TEXT PASSAGE
=-=-=-=-=

EfficientNet_mobilenet_shufflenet
1. Background
In this post, we use the following symbols for all sections:
- $W$: width, $H$: height
- $N$: input channel, $M$: output channel
- $K$: convolution kernel size.
1.1 Params for a neural network
Params is related to the model size, the unit is Million in float32, thus the model size is approximately 4 times of params. For a standard convolution operation, the params = $(K^2 \times N + 1)M$, without bias: $K^2 \times NM$. For a standard fully connection layer, the params = $(N+1)M$, without bias: $NM$.
1.2 Computation complexity (FLOPs)
Computational complexity (or cost) is related to speed (but indirect), and it is usually written as FLOPs. Here only multiplication-adds is considered. For a standard convolution operation, the FLOPs = $WHN \times K^2M$. For a fully connection layer, the FLOPs = $(N+1)M$, without bias: $NM$. Here we can see that the FLOPs is nearly $WH$ times of Params for a conv operation.
1.3 Compute the params and FLOPs in PyTorch
In pytorch, opCounter library can be used to compute the params and FLOPs of a model. Install opCouter first:
pip install thop
For instance, computing these numbers can be done by following code:
from torchvision.models import resnet50
from thop import profile
model = resnet50()
input = torch.randn(1,3,224,224)
flops, params = profile(model, inputs=(input,))

=-=-=-=-=

According to the post on params and FLOPs, which library can be used in PyTorch to work out those two numbers for a model?

PROVIDED RECORDS
=-=-=-=-=

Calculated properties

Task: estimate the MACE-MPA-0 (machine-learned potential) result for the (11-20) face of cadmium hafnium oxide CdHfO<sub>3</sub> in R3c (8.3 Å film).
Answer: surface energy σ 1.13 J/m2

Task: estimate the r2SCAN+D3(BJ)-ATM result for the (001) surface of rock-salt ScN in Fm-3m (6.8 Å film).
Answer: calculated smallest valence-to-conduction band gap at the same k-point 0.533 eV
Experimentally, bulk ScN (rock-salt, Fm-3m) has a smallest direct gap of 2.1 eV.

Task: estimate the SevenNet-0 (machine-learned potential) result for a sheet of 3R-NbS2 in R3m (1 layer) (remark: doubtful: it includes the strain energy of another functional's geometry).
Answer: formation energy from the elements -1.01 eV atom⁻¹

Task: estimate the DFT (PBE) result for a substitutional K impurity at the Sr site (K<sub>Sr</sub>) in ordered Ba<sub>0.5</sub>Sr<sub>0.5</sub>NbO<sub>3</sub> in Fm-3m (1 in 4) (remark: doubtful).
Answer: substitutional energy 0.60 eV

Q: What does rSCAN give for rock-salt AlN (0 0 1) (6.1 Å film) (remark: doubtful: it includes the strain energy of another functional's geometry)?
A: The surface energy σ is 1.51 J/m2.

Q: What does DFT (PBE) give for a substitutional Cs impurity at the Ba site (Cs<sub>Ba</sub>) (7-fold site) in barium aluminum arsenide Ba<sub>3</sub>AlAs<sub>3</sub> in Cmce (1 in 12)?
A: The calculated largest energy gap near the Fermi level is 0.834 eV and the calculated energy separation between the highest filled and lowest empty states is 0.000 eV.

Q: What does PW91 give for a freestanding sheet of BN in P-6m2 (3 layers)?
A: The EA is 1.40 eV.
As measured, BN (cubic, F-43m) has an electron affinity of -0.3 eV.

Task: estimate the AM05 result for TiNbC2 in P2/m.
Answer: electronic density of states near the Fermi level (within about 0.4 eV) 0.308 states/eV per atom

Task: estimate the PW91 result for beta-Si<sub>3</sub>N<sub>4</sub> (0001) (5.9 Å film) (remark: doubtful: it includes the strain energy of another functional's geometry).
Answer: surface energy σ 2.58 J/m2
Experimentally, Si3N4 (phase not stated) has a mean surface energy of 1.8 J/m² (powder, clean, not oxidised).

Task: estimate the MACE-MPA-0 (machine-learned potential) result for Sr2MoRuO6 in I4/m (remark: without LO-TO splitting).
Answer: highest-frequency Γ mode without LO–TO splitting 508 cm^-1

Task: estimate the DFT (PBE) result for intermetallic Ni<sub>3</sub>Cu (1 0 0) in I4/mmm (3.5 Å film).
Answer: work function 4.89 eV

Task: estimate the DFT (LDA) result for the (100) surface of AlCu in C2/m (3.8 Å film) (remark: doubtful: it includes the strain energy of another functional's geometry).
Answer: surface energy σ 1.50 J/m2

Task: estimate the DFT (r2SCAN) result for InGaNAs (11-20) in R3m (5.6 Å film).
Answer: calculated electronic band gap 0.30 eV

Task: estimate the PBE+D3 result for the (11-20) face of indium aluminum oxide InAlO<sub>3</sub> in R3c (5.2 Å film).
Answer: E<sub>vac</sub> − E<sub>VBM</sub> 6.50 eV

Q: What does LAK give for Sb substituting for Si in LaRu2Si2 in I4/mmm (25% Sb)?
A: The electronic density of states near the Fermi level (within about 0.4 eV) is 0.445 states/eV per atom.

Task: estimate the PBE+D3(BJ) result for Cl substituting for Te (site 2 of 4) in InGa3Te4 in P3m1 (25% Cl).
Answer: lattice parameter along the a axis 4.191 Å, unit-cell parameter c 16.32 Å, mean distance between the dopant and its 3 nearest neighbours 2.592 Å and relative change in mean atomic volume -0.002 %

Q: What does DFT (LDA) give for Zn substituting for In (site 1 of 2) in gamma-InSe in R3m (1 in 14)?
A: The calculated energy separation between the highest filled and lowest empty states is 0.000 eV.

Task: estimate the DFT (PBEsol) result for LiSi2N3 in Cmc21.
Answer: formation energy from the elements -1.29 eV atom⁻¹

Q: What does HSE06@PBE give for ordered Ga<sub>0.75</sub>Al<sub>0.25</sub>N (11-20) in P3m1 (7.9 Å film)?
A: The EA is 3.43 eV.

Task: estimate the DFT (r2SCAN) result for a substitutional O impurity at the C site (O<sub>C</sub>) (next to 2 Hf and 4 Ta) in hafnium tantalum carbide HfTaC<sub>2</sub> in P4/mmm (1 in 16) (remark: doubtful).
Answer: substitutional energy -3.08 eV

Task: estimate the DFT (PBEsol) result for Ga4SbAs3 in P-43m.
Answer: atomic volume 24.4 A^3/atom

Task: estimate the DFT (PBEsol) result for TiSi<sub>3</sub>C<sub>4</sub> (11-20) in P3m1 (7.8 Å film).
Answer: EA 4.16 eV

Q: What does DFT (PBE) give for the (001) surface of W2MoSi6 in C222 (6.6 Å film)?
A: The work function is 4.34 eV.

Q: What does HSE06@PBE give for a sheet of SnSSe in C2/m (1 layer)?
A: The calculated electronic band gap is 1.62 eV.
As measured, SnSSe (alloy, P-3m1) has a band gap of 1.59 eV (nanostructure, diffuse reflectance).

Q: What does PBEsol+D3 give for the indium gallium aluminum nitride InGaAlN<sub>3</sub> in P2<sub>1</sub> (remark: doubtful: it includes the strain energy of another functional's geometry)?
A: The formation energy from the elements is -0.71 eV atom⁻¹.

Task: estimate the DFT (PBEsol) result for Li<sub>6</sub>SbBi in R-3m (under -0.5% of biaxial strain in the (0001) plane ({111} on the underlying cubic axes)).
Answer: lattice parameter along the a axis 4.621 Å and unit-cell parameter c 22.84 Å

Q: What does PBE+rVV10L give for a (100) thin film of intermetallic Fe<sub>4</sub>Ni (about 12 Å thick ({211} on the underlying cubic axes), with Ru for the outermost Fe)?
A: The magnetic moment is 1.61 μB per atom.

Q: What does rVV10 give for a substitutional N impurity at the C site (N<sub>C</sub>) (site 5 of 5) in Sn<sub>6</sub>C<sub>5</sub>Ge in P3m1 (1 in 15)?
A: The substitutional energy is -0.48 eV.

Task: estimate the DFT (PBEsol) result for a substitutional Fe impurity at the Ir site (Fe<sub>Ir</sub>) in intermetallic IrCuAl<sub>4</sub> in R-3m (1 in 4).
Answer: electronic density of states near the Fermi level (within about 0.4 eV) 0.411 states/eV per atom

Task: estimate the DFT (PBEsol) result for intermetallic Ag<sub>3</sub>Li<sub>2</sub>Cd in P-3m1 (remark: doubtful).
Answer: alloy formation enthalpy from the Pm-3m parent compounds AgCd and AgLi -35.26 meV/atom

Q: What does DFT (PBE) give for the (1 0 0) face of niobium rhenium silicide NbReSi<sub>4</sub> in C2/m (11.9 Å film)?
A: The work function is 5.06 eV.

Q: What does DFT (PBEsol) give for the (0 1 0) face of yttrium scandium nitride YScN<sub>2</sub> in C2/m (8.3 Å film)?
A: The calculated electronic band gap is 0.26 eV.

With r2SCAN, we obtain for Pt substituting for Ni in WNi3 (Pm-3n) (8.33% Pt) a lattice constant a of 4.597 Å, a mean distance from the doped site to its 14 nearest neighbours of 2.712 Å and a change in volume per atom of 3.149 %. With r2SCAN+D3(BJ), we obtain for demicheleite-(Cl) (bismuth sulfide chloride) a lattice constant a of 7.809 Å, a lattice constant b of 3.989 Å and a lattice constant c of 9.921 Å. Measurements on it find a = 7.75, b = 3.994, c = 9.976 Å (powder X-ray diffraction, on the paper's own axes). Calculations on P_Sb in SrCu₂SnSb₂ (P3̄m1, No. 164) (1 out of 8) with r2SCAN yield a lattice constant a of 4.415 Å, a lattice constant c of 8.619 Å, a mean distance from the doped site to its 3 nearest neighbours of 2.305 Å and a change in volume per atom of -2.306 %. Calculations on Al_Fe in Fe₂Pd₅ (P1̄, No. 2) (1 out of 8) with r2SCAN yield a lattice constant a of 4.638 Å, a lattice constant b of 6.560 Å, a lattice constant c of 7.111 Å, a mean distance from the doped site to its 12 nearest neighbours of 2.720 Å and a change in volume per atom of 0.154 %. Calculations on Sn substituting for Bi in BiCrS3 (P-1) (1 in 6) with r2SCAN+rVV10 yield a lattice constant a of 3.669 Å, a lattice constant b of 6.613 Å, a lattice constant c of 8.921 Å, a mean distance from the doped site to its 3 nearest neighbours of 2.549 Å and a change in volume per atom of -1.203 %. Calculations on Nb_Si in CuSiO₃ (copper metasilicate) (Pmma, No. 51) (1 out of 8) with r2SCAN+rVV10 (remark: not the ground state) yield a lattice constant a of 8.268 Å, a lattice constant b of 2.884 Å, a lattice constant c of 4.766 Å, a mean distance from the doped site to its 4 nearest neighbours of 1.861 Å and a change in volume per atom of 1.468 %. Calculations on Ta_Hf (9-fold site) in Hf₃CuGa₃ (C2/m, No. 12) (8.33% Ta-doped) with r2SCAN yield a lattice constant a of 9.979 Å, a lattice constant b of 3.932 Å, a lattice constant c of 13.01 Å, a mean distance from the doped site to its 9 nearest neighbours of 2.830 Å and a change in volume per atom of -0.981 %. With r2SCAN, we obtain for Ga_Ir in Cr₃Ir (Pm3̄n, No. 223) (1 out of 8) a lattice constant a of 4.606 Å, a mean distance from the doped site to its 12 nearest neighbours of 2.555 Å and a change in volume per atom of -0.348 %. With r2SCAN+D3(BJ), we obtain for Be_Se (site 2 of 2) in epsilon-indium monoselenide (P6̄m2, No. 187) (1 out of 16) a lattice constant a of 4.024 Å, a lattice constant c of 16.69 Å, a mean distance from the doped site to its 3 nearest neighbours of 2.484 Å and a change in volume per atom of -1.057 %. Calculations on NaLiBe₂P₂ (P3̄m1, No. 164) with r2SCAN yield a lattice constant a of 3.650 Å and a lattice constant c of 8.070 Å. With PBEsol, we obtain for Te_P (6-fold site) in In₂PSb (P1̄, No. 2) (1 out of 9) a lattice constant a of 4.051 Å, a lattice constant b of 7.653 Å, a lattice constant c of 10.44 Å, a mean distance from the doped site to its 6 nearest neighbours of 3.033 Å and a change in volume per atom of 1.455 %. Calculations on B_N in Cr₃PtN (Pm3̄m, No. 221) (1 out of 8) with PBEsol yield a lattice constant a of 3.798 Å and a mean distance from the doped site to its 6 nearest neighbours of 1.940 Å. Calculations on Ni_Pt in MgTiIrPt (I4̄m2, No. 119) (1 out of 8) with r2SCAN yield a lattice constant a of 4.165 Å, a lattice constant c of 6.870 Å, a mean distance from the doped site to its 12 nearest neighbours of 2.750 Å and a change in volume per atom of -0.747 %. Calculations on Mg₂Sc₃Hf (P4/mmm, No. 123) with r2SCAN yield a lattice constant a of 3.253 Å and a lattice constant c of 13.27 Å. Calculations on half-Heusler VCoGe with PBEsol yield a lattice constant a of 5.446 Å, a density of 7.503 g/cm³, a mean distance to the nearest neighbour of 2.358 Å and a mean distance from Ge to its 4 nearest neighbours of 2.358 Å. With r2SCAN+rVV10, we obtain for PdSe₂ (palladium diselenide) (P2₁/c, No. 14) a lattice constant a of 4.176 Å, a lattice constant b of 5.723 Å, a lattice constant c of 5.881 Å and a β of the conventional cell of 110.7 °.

=-=-=-=-=

ANSWER AREA
The opCounter library.